From the limited experience I have of hearing English spoken by South Africans or even knowing someone is South African (from real life or movies), I find it impossible to really tell when someone is speaking with the accent called South African English (SAE).
I've done some looking up at wikipedia: South African English, a summary of languages there and more in depth, but it's hard to get a real perspective. The latter says:
"Despite the fact that English is recognised as the language of commerce and science, it was spoken by only 8.2% of South Africans at home in 2001"
I expected (as is borne out by that page), that the great majority speak a native African language (Zulu, Xhosa, Sotho, Tswana, etc.) but I expected a bit more parity (not knowing history well otherwise) between the two colonial languages. But Afrikaans has only 13% speakers, and English only 8% (percentages are for first at-home language not including 2nd languages).
English, the country's lingua franca, is the language of business, politics, and modern communication media, but ranks sixth in home usage.
With that context in mind, what is the SAE accent? Who speaks with that accent? Presumably the descendents of English colonists speak that.

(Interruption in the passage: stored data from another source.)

Relaxed structures from a DFT study of Al on C's site at the antiphase boundary on (110) in SiC (F-43m)

They can include metastable forms and reference structures, such as a clean host or a free molecule. Learned potentials proposed many of the starting structures, and made any amorphous part.

A guest at one site (AlC175Si176, charge -1), relaxed in r2SCAN:
352
Lattice="6.1609 -8.7129 0 6.1609 8.7129 0 0 0 34.0665" pbc="T T T"
Si 7.701 -6.335 0.597
C 6.162 -5.243 0.642
Si 4.614 -1.966 0.647
Si 10.788 -1.966 0.647
C 3.078 -0.879 0.648
C 3.079 3.47 0.642
C 6.163 7.834 0.648
Si 4.624 -6.331 0.66
Si 1.54 -1.97 0.659
Si 7.701 -1.969 0.658
C 6.159 -0.88 0.661
C 9.243 -0.88 0.661
Si 4.618 2.382 0.66
Si 7.701 2.381 0.665
C 6.161 3.469 0.663
C 9.241 3.469 0.663
C 1.54 1.29 2.081
Si 6.162 -8.507 2.206
Si 3.081 -4.148 2.209
Si 6.146 -4.134 2.182
Si 9.256 -4.134 2.182
C 4.621 -3.065 2.155
C 7.701 -3.061 2.182
Si 3.079 0.205 2.206
Si 6.16 0.205 2.218
Si 9.242 0.205 2.218
C 4.619 1.295 2.196
C 7.701 1.295 2.199
C 10.783 1.295 2.196
Si 6.161 4.565 2.209
C 4.62 5.648 2.155
C 7.701 5.65 2.187
Si 7.701 -6.177 3.499
Si 4.619 -6.328 3.736
C 6.114 -5.179 3.725
Si 1.54 -1.976 3.731
Si 4.64 -2.006 3.703
Si 7.701 -1.984 3.729
Si 10.763 -2.006 3.703
C 3.124 -0.949 3.714
Si 4.623 2.384 3.736
Si 7.701 2.387 3.738
C 3.127 3.534 3.725
C 6.117 7.764 3.714
C 6.168 -0.896 3.764
C 9.234 -0.896 3.764
C 6.164 3.476 3.766
C 9.238 3.476 3.766
C 4.624 -3.069 5.247
C 4.617 5.644 5.247
Si 3.082 -4.145 5.328
Si 6.161 -4.15 5.336
Si 9.241 -4.15 5.336
C 7.701 -3.069 5.254
Si 6.194 0.209 5.325
Si 9.208 0.209 5.325
Al 1.54 1.232 5.255
C 4.712 1.299 5.254
C 7.701 1.293 5.254
C 10.69 1.299 5.254
Si 6.159 4.568 5.328
C 7.701 5.651 5.253
Si 3.337 0.011 5.361
Si 12.065 0.011 5.361
Si 4.628 -6.336 6.787
Si 1.54 -1.997 6.79
Si 4.671 -2.045 6.812
Si 7.701 -1.997 6.789
Si 10.731 -2.045 6.812
Si 4.613 2.377 6.787
Si 7.701 2.374 6.78
C 6.171 -0.899 6.915
C 9.231 -0.899 6.915
C 6.161 3.467 6.919
C 9.241 3.467 6.919
Si 7.701 -6.149 6.971
C 6.123 -5.169 6.994
C 3.141 -1.006 6.996
C 3.118 3.544 6.994
C 6.1 7.706 6.996
C 3.082 -0.21 8.409
C 6.162 -0.206 8.404
C 9.24 -0.206 8.404
C 6.158 4.155 8.41
C 9.245 4.155 8.41
C 6.159 8.502 8.409
C 6.151 -4.53 8.485
Si 1.54 0.913 8.528
Si 4.616 0.888 8.528
Si 7.701 0.889 8.528
Si 10.786 0.888 8.528
C 3.09 4.182 8.485
Si 7.701 5.246 8.533
Si 4.632 -3.469 8.572
Si 7.701 -3.448 8.574
Si 4.61 5.244 8.572
Si 6.168 -5.666 10.012
Si 3.073 -1.288 9.997
Si 6.156 -1.293 9.99
Si 9.246 -1.293 9.99
Si 3.073 3.047 10.012
Si 6.158 3.053 9.98
Si 9.244 3.053 9.98
Si 6.168 7.424 9.997
C 4.609 -2.363 10.08
C 7.701 -2.363 10.086
C 1.54 1.954 10.104
C 4.619 1.968 10.064
C 7.701 1.972 10.059
C 10.783 1.968 10.064
C 4.632 6.349 10.08
C 7.701 6.335 10.065
C 6.16 -0.198 11.547
C 9.243 -0.198 11.547
C 6.16 4.152 11.54
C 9.242 4.152 11.54
C 6.161 -4.557 11.557
Si 4.618 -3.469 11.578
Si 7.701 -3.47 11.584
C 3.079 -0.203 11.558
Si 1.54 0.881 11.598
Si 4.618 0.884 11.576
Si 7.701 0.886 11.572
Si 10.784 0.884 11.576
C 3.081 4.156 11.557
Si 4.623 5.244 11.578
Si 7.701 5.24 11.57
C 6.163 8.51 11.558
Si 6.162 -5.649 13.099
C 4.621 -2.383 13.117
C 7.701 -2.38 13.118
Si 3.081 -1.297 13.095
Si 6.161 -1.294 13.091
Si 9.242 -1.294 13.091
C 1.54 1.977 13.13
C 4.62 1.976 13.113
C 7.701 1.975 13.109
C 10.783 1.976 13.113
Si 3.079 3.063 13.099
Si 6.16 3.062 13.088
Si 9.242 3.062 13.088
C 4.62 6.33 13.117
C 7.701 6.327 13.112
Si 6.161 7.416 13.095
C 6.161 -4.558 14.644
Si 4.621 -3.47 14.643
Si 7.701 -3.469 14.644
C 3.08 -0.204 14.642
C 6.161 -0.202 14.638
C 9.242 -0.202 14.638
Si 1.54 0.886 14.649
Si 4.62 0.886 14.64
Si 7.701 0.887 14.638
Si 10.783 0.886 14.64
C 3.08 4.155 14.644
C 6.161 4.153 14.636
C 9.242 4.153 14.636
Si 4.62 5.242 14.643
Si 7.701 5.241 14.639
C 6.161 8.509 14.642
Si 6.162 -5.65 16.179
C 4.621 -2.381 16.181
C 7.701 -2.38 16.182
Si 3.08 -1.294 16.177
Si 6.161 -1.292 16.176
Si 9.242 -1.292 16.176
C 1.54 1.975 16.186
C 4.62 1.975 16.18
C 7.701 1.975 16.178
C 10.782 1.975 16.18
Si 3.08 3.063 16.179
Si 6.161 3.063 16.174
Si 9.242 3.063 16.174
C 4.621 6.332 16.181
C 7.701 6.33 16.179
Si 6.161 7.419 16.177
C 6.161 -4.559 17.723
Si 4.621 -3.47 17.712
Si 7.701 -3.469 17.712
C 3.08 -0.203 17.722
C 6.161 -0.202 17.721
C 9.242 -0.202 17.721
Si 1.54 0.886 17.715
Si 4.62 0.886 17.711
Si 7.701 0.887 17.71
Si 10.782 0.886 17.711
C 3.08 4.154 17.723
C 6.161 4.153 17.72
C 9.242 4.153 17.72
Si 4.621 5.243 17.712
Si 7.701 5.242 17.711
C 6.161 8.51 17.722
C 4.621 -2.382 19.246
C 7.701 -2.381 19.246
C 1.54 1.975 19.247
C 4.621 1.975 19.245
C 7.701 1.975 19.245
C 10.782 1.975 19.245
C 4.621 6.331 19.246
C 7.701 6.331 19.245
Si 6.161 -5.651 19.261
Si 3.081 -1.295 19.26
Si 6.161 -1.294 19.26
Si 9.242 -1.294 19.26
Si 3.08 3.062 19.261
Si 6.161 3.062 19.259
Si 9.242 3.062 19.259
Si 6.161 7.418 19.26
C 6.161 -4.557 20.812
Si 4.621 -3.471 20.775
Si 7.701 -3.471 20.775
C 3.08 -0.201 20.811
C 6.161 -0.201 20.811
C 9.242 -0.201 20.811
Si 1.54 0.885 20.775
Si 4.621 0.885 20.774
Si 7.701 0.886 20.774
Si 10.782 0.885 20.774
C 3.08 4.156 20.812
C 6.161 4.155 20.811
C 9.242 4.155 20.811
Si 4.621 5.242 20.775
Si 7.701 5.242 20.774
C 6.161 8.512 20.811
C 4.621 -2.379 22.286
C 7.701 -2.379 22.286
C 1.54 1.977 22.285
C 4.621 1.977 22.286
C 7.701 1.977 22.286
C 10.782 1.977 22.286
C 4.621 6.334 22.286
C 7.701 6.333 22.286
Si 6.161 -5.654 22.36
Si 3.08 -1.298 22.36
Si 6.161 -1.298 22.36
Si 9.242 -1.298 22.36
Si 3.08 3.059 22.36
Si 6.161 3.058 22.36
Si 9.242 3.058 22.36
Si 6.161 7.415 22.36
Si 4.621 -3.462 23.808
Si 7.701 -3.461 23.808
Si 1.54 0.895 23.807
Si 4.62 0.895 23.808
Si 7.701 0.895 23.809
Si 10.782 0.895 23.808
Si 4.621 5.251 23.808
Si 7.701 5.251 23.808
C 6.161 -4.555 23.936
C 3.08 -0.199 23.936
C 6.161 -0.199 23.937
C 9.242 -0.199 23.937
C 3.08 4.158 23.936
C 6.161 4.157 23.937
C 9.242 4.157 23.937
C 6.161 8.514 23.936
C 6.161 -5.243 25.419
C 3.081 -0.888 25.419
C 6.161 -0.887 25.421
C 9.241 -0.887 25.421
C 3.08 3.469 25.419
C 6.161 3.468 25.421
C 9.241 3.468 25.421
C 6.161 7.825 25.419
Si 7.701 -6.337 25.548
Si 4.621 -6.337 25.552
Si 1.54 -1.981 25.552
Si 4.621 -1.981 25.552
Si 7.701 -1.98 25.552
Si 10.782 -1.981 25.552
Si 4.62 2.376 25.552
Si 7.701 2.375 25.553
Si 6.161 -8.502 26.998
Si 3.081 -4.145 27.001
Si 6.161 -4.144 26.999
Si 9.242 -4.144 26.999
Si 3.08 0.211 26.998
Si 6.161 0.212 27.002
Si 9.242 0.212 27.002
Si 6.161 4.568 27.001
C 4.621 -3.063 27.071
C 7.701 -3.063 27.072
C 1.54 1.293 27.064
C 4.62 1.293 27.072
C 7.701 1.293 27.073
C 10.782 1.293 27.072
C 4.621 5.65 27.071
C 7.701 5.649 27.072
C 6.161 -5.241 28.543
C 3.08 -0.886 28.543
C 6.161 -0.885 28.547
C 9.242 -0.885 28.547
C 3.08 3.472 28.543
C 6.161 3.471 28.548
C 9.242 3.471 28.548
C 6.161 7.827 28.543
Si 4.621 -6.328 28.587
Si 7.701 -6.328 28.576
Si 1.54 -1.973 28.586
Si 4.62 -1.972 28.585
Si 7.701 -1.971 28.586
Si 10.782 -1.972 28.585
Si 4.62 2.385 28.587
Si 7.701 2.384 28.589
Si 6.162 -8.505 30.097
Si 3.081 -4.149 30.103
Si 6.16 -4.147 30.097
Si 9.242 -4.147 30.097
C 4.62 -3.061 30.11
C 7.701 -3.06 30.112
Si 3.079 0.208 30.097
Si 6.161 0.208 30.103
Si 9.242 0.208 30.103
C 1.54 1.296 30.095
C 4.62 1.295 30.114
C 7.701 1.296 30.116
C 10.782 1.296 30.114
Si 6.161 4.564 30.103
C 4.621 5.652 30.11
C 7.701 5.651 30.114
Si 7.701 -6.327 31.625
C 6.161 -5.238 31.63
Si 4.62 -1.973 31.647
Si 10.783 -1.973 31.647
C 3.081 -0.886 31.632
C 6.16 -0.883 31.64
C 9.242 -0.883 31.64
C 3.081 3.475 31.63
C 6.161 3.472 31.641
C 9.242 3.472 31.641
C 6.161 7.827 31.632
Si 4.622 -6.329 31.652
Si 1.54 -1.974 31.651
Si 7.701 -1.972 31.651
Si 4.62 2.384 31.652
Si 7.701 2.384 31.655
C 1.54 1.295 33.132
Si 6.165 -8.504 33.177
Si 3.081 -4.151 33.191
Si 6.159 -4.148 33.18
Si 9.243 -4.148 33.18
C 4.62 -3.06 33.176
C 7.701 -3.059 33.181
Si 3.077 0.208 33.177
Si 6.16 0.208 33.19
Si 9.243 0.208 33.19
C 4.62 1.295 33.182
C 7.701 1.295 33.186
C 10.783 1.295 33.182
Si 6.161 4.562 33.191
C 4.622 5.653 33.176
C 7.701 5.65 33.184

A guest at one site (AlC175Si176, charge -1), relaxed in r2SCAN:
352
Lattice="6.1609 -8.7129 0 6.1609 8.7129 0 0 0 34.0665" pbc="T T T"
Si 4.621 -6.324 0.646
Si 7.698 -6.324 0.646
C 6.16 -5.236 0.625
Si 1.539 -1.969 0.659
Si 4.619 -1.968 0.651
Si 7.701 -1.968 0.651
Si 10.78 -1.969 0.659
C 3.079 -0.879 0.654
C 6.16 -0.877 0.658
C 9.241 -0.879 0.654
Si 4.619 2.39 0.66
Si 7.701 2.389 0.66
C 3.079 3.478 0.658
C 6.16 3.477 0.662
C 9.241 3.478 0.658
C 6.16 7.832 0.657
Si 6.16 -8.496 2.204
Si 3.081 -4.145 2.21
Si 6.16 -4.149 2.166
Si 9.238 -4.145 2.21
C 4.622 -3.059 2.17
C 7.697 -3.059 2.17
Si 3.074 0.219 2.201
Si 6.16 0.218 2.208
Si 9.245 0.219 2.201
C 1.538 1.305 2.17
C 4.618 1.304 2.188
C 7.701 1.304 2.188
C 10.781 1.305 2.17
Si 6.16 4.567 2.214
C 4.62 5.654 2.187
C 7.7 5.654 2.187
Si 4.621 -6.326 3.714
Si 7.698 -6.326 3.714
C 6.159 -5.24 3.683
Si 1.537 -1.962 3.721
Si 4.609 -1.951 3.696
Si 7.71 -1.951 3.696
Si 10.781 -1.962 3.721
C 3.082 -0.883 3.728
C 6.159 -0.875 3.747
C 9.237 -0.883 3.728
Si 4.618 2.386 3.734
Si 7.701 2.387 3.734
C 6.159 7.835 3.747
C 3.079 3.477 3.762
C 6.159 3.475 3.764
C 9.24 3.477 3.762
Si 6.159 -4.06 5.173
C 4.587 -3.01 5.193
C 7.732 -3.011 5.193
C 1.573 1.237 5.172
C 10.746 1.237 5.172
C 4.623 1.291 5.246
C 7.696 1.291 5.246
C 4.626 5.665 5.235
C 7.692 5.665 5.235
Si 6.159 -8.491 5.308
Si 3.074 -4.125 5.315
Si 9.244 -4.125 5.315
Si 3.094 0.183 5.305
Si 6.159 0.205 5.319
Si 9.224 0.183 5.305
Si 6.159 4.574 5.322
Si 1.812 2.213 6.741
Si 10.506 2.213 6.741
Si 1.534 -1.981 6.773
Si 4.63 -2.01 6.774
Si 7.688 -2.011 6.774
Si 10.784 -1.981 6.773
Si 4.646 2.377 6.78
Si 7.672 2.377 6.78
C 3.089 -0.913 6.92
C 6.159 -0.901 6.902
C 9.229 -0.913 6.92
C 3.18 3.509 6.896
C 6.159 3.465 6.901
C 9.138 3.509 6.896
C 6.159 7.836 6.895
Al 6.159 -5.254 7.125
C 3.1 -0.263 8.436
C 9.217 -0.263 8.436
C 6.159 -0.217 8.399
C 6.159 4.145 8.394
C 3.082 4.158 8.396
C 9.235 4.158 8.396
C 6.158 8.542 8.373
Si 1.587 0.87 8.529
Si 4.612 0.869 8.527
Si 7.705 0.869 8.527
Si 10.73 0.87 8.529
Si 4.623 5.248 8.526
Si 7.694 5.248 8.526
Si 4.62 -3.449 8.597
Si 7.698 -3.449 8.597
C 6.159 -4.406 8.797
Si 3.077 -1.313 10.011
Si 6.159 -1.309 9.997
Si 9.24 -1.313 10.011
Si 3.077 3.05 9.973
Si 6.159 3.043 9.973
Si 9.24 3.05 9.973
Si 6.158 7.424 9.971
Si 6.159 -5.648 10.106
C 4.597 -2.363 10.114
C 7.72 -2.363 10.114
C 1.539 1.97 10.061
C 4.617 1.963 10.054
C 7.7 1.963 10.054
C 10.778 1.971 10.06
C 4.628 6.329 10.059
C 7.689 6.329 10.059
C 6.159 -0.203 11.548
C 3.079 4.148 11.539
C 6.159 4.142 11.535
C 9.238 4.148 11.539
C 6.158 8.511 11.538
Si 4.622 -3.48 11.601
Si 7.695 -3.48 11.601
C 3.071 -0.2 11.555
C 9.247 -0.2 11.555
Si 1.538 0.885 11.575
Si 4.616 0.88 11.572
Si 7.702 0.88 11.571
Si 10.779 0.885 11.575
Si 4.622 5.234 11.566
Si 7.695 5.235 11.566
C 6.159 -4.573 11.653
Si 6.159 -5.657 13.148
C 4.617 -2.382 13.129
C 7.701 -2.382 13.129
Si 3.077 -1.297 13.095
Si 6.159 -1.297 13.095
Si 9.24 -1.297 13.095
C 1.538 1.969 13.122
C 4.618 1.97 13.11
C 7.699 1.97 13.11
C 10.779 1.969 13.122
Si 3.077 3.057 13.088
Si 6.159 3.055 13.085
Si 9.24 3.057 13.088
C 4.619 6.325 13.107
C 7.698 6.325 13.107
Si 6.159 7.414 13.083
C 3.078 -0.208 14.644
C 6.159 -0.205 14.642
C 9.239 -0.208 14.644
Si 1.54 0.88 14.644
Si 4.618 0.883 14.639
Si 7.7 0.883 14.639
Si 10.778 0.88 14.644
C 3.078 4.15 14.638
C 6.159 4.149 14.634
C 9.24 4.15 14.638
Si 4.619 5.239 14.636
Si 7.699 5.239 14.636
C 6.159 8.504 14.637
C 6.159 -4.562 14.68
Si 4.619 -3.473 14.653
Si 7.698 -3.473 14.653
Si 6.159 -5.654 16.198
C 4.619 -2.383 16.19
C 7.7 -2.383 16.19
Si 3.079 -1.297 16.179
Si 6.159 -1.295 16.18
Si 9.239 -1.297 16.18
C 1.538 1.97 16.186
C 4.619 1.972 16.18
C 7.7 1.972 16.18
C 10.78 1.97 16.186
Si 3.078 3.06 16.176
Si 6.159 3.06 16.173
Si 9.24 3.06 16.176
C 4.619 6.327 16.179
C 7.699 6.327 16.179
Si 6.159 7.415 16.174
C 6.159 -4.562 17.738
Si 4.62 -3.473 17.718
Si 7.699 -3.473 17.718
C 3.079 -0.206 17.725
C 6.159 -0.204 17.725
C 9.24 -0.206 17.725
Si 1.539 0.883 17.715
Si 4.619 0.884 17.712
Si 7.7 0.884 17.712
Si 10.78 0.883 17.715
C 3.078 4.151 17.723
C 6.159 4.151 17.721
C 9.24 4.151 17.723
Si 4.619 5.24 17.71
Si 7.7 5.24 17.71
C 6.159 8.506 17.722
C 4.619 1.973 19.247
C 7.7 1.973 19.247
C 4.619 6.328 19.247
C 7.7 6.328 19.247
Si 6.16 -5.653 19.269
C 4.619 -2.383 19.252
C 7.7 -2.383 19.252
Si 3.079 -1.296 19.263
Si 6.16 -1.296 19.263
Si 9.24 -1.296 19.263
C 1.539 1.972 19.25
C 10.78 1.972 19.25
Si 3.079 3.06 19.261
Si 6.16 3.06 19.26
Si 9.24 3.06 19.261
Si 6.16 7.416 19.26
C 6.16 -4.559 20.82
Si 4.62 -3.472 20.779
Si 7.7 -3.472 20.779
C 3.079 -0.203 20.815
C 6.16 -0.202 20.815
C 9.24 -0.203 20.815
Si 1.539 0.883 20.777
Si 4.619 0.884 20.776
Si 7.7 0.884 20.776
Si 10.78 0.883 20.777
C 3.079 4.154 20.814
C 6.16 4.154 20.813
C 9.241 4.154 20.814
Si 4.619 5.24 20.775
Si 7.7 5.24 20.775
C 6.16 8.509 20.814
C 4.62 -2.38 22.29
C 7.7 -2.38 22.29
C 1.539 1.976 22.289
C 4.62 1.976 22.289
C 7.7 1.976 22.289
C 10.781 1.976 22.289
C 4.62 6.332 22.288
C 7.7 6.332 22.288
Si 6.16 -5.656 22.364
Si 3.08 -1.299 22.362
Si 6.16 -1.299 22.362
Si 9.24 -1.299 22.362
Si 3.079 3.057 22.362
Si 6.16 3.058 22.361
Si 9.241 3.057 22.362
Si 6.16 7.413 22.361
Si 4.62 -3.462 23.811
Si 7.7 -3.462 23.811
Si 1.539 0.894 23.81
Si 4.62 0.895 23.81
Si 7.701 0.894 23.81
Si 10.781 0.894 23.81
Si 4.62 5.25 23.81
Si 7.7 5.251 23.81
C 6.16 -4.556 23.941
C 3.08 -0.199 23.94
C 6.16 -0.199 23.94
C 9.241 -0.199 23.94
C 3.08 4.157 23.94
C 6.16 4.157 23.94
C 9.241 4.157 23.94
C 6.16 8.513 23.94
C 6.16 -5.244 25.423
C 3.08 -0.887 25.424
C 6.16 -0.887 25.424
C 9.241 -0.887 25.424
C 3.08 3.469 25.424
C 6.16 3.469 25.424
C 9.241 3.469 25.424
C 6.16 7.825 25.424
Si 4.62 -6.337 25.554
Si 7.7 -6.337 25.554
Si 1.54 -1.981 25.554
Si 4.62 -1.98 25.554
Si 7.701 -1.98 25.554
Si 10.781 -1.981 25.554
Si 4.62 2.376 25.554
Si 7.701 2.376 25.554
Si 6.16 -8.501 27.002
Si 3.08 -4.144 27.003
Si 6.161 -4.144 27.001
Si 9.241 -4.144 27.003
Si 3.08 0.212 27.002
Si 6.16 0.213 27.003
Si 9.241 0.212 27.002
Si 6.161 4.569 27.003
C 4.62 -3.062 27.074
C 7.701 -3.062 27.074
C 1.54 1.293 27.074
C 4.62 1.294 27.075
C 7.701 1.294 27.075
C 10.781 1.293 27.074
C 4.62 5.65 27.075
C 7.701 5.65 27.075
C 6.161 -5.24 28.545
C 3.08 -0.884 28.549
C 6.161 -0.883 28.549
C 9.241 -0.884 28.549
C 3.08 3.473 28.549
C 9.241 3.473 28.549
C 6.161 7.829 28.549
Si 4.62 -6.327 28.586
Si 7.701 -6.327 28.586
Si 1.54 -1.971 28.588
Si 4.62 -1.97 28.587
Si 7.701 -1.97 28.587
Si 10.781 -1.971 28.588
Si 4.62 2.386 28.589
Si 7.701 2.386 28.589
C 6.161 3.473 28.55
Si 6.16 -8.503 30.102
Si 3.08 -4.146 30.103
Si 6.161 -4.146 30.097
Si 9.241 -4.146 30.103
C 4.62 -3.058 30.113
C 7.701 -3.058 30.113
Si 3.08 0.21 30.102
Si 6.16 0.211 30.103
Si 9.241 0.21 30.102
C 1.54 1.297 30.113
C 4.62 1.298 30.117
C 7.701 1.298 30.117
C 10.781 1.297 30.113
Si 6.161 4.566 30.105
C 4.62 5.654 30.116
C 7.701 5.654 30.116
Si 4.621 -6.327 31.648
Si 7.7 -6.327 31.648
C 6.16 -5.237 31.629
Si 4.62 -1.969 31.648
Si 7.701 -1.969 31.648
C 3.08 -0.881 31.638
C 6.16 -0.879 31.64
C 9.241 -0.881 31.638
C 3.079 3.476 31.64
C 6.16 3.476 31.643
C 9.241 3.476 31.64
C 6.16 7.831 31.639
Si 1.54 -1.97 31.652
Si 10.781 -1.97 31.652
Si 4.62 2.387 31.654
Si 7.701 2.387 31.654
Si 6.16 -8.504 33.186
Si 3.08 -4.145 33.188
Si 6.16 -4.145 33.171
Si 9.24 -4.145 33.188
C 4.62 -3.056 33.175
C 7.7 -3.056 33.175
Si 3.079 0.21 33.185
Si 6.16 0.212 33.188
Si 9.241 0.21 33.185
C 1.54 1.297 33.175
C 4.62 1.3 33.184
C 7.701 1.299 33.184
C 10.781 1.297 33.175
Si 6.16 4.567 33.191
C 4.62 5.655 33.183
C 7.7 5.655 33.183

Rather the question I have is, do Afrikaners speak SAE accentless, or is there an Afrikaner accent in SAE, different from a Brit speaking SAE?
That is, did Pieter Botha or F. W. de Klerk the guy in the District 9 movie or Matt Damon in Invictus, did all these people speak SAE with the recognized average SAE accent, or did they speak it with an Afrikaner accent (since they are all Afrikaners at least by name)? My expectation is that Afrikaners and native Africans speak with English with something slightly different than an Anglo SAE accent.